Find every line of the listing below where "neutral" appears, and copy it.

— Given entries —
□ □ □

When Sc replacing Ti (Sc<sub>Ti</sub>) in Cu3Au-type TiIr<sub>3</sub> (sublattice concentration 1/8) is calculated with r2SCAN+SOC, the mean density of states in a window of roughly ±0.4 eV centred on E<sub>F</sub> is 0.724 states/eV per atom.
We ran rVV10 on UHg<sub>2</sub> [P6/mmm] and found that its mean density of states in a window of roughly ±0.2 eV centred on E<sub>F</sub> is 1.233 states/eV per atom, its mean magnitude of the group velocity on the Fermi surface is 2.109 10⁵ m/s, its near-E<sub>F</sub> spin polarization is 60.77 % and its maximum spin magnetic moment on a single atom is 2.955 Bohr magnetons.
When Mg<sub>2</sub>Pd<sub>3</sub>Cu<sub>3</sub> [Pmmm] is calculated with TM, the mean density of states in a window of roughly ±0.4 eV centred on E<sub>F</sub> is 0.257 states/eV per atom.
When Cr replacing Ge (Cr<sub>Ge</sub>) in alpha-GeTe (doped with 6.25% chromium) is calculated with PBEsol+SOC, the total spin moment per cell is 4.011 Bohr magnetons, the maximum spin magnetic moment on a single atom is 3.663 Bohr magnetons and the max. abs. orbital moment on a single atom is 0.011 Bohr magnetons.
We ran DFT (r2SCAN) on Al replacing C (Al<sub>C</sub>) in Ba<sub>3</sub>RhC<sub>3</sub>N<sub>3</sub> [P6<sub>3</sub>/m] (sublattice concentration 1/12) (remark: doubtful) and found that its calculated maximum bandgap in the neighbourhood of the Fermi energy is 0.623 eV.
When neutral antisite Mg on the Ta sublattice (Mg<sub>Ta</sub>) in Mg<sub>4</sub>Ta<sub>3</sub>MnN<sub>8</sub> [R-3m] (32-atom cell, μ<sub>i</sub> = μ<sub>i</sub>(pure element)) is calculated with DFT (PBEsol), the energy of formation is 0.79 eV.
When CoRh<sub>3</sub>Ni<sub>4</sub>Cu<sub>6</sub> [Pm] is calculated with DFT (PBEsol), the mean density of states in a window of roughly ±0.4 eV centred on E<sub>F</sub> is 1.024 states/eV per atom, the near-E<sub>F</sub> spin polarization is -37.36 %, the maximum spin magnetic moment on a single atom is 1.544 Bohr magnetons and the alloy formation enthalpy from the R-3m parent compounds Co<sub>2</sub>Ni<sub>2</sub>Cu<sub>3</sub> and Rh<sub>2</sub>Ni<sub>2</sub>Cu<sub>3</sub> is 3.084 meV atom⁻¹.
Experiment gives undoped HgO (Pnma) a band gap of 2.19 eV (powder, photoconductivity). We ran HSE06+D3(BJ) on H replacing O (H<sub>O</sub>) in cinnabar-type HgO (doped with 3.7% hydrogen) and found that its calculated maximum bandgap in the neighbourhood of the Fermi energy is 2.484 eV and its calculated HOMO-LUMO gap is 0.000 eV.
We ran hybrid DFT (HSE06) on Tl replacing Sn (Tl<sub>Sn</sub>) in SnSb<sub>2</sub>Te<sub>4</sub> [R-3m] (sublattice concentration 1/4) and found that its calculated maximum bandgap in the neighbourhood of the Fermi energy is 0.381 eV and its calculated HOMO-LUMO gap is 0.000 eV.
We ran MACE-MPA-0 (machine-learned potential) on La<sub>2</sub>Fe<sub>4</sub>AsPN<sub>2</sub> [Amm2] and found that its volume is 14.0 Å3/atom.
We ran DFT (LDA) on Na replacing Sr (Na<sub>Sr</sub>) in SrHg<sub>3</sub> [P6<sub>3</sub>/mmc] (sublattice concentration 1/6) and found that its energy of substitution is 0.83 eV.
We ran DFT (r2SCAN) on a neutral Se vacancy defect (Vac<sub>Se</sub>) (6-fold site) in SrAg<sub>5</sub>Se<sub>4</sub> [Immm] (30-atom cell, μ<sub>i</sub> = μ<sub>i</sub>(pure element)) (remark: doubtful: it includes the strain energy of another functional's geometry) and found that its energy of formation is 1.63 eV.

□ □ □

— Written solution —
When neutral antisite Mg on the Ta sublattice (Mg<sub>Ta</sub>) in Mg<sub>4</sub>Ta<sub>3</sub>MnN<sub>8</sub> [R-3m] (32-atom cell, μ<sub>i</sub> = μ<sub>i</sub>(pure element)) is calculated with DFT (PBEsol), the energy of formation is 0.79 eV.
We ran DFT (r2SCAN) on a neutral Se vacancy defect (Vac<sub>Se</sub>) (6-fold site) in SrAg<sub>5</sub>Se<sub>4</sub> [Immm] (30-atom cell, μ<sub>i</sub> = μ<sub>i</sub>(pure element)) (remark: doubtful: it includes the strain energy of another functional's geometry) and found that its energy of formation is 1.63 eV.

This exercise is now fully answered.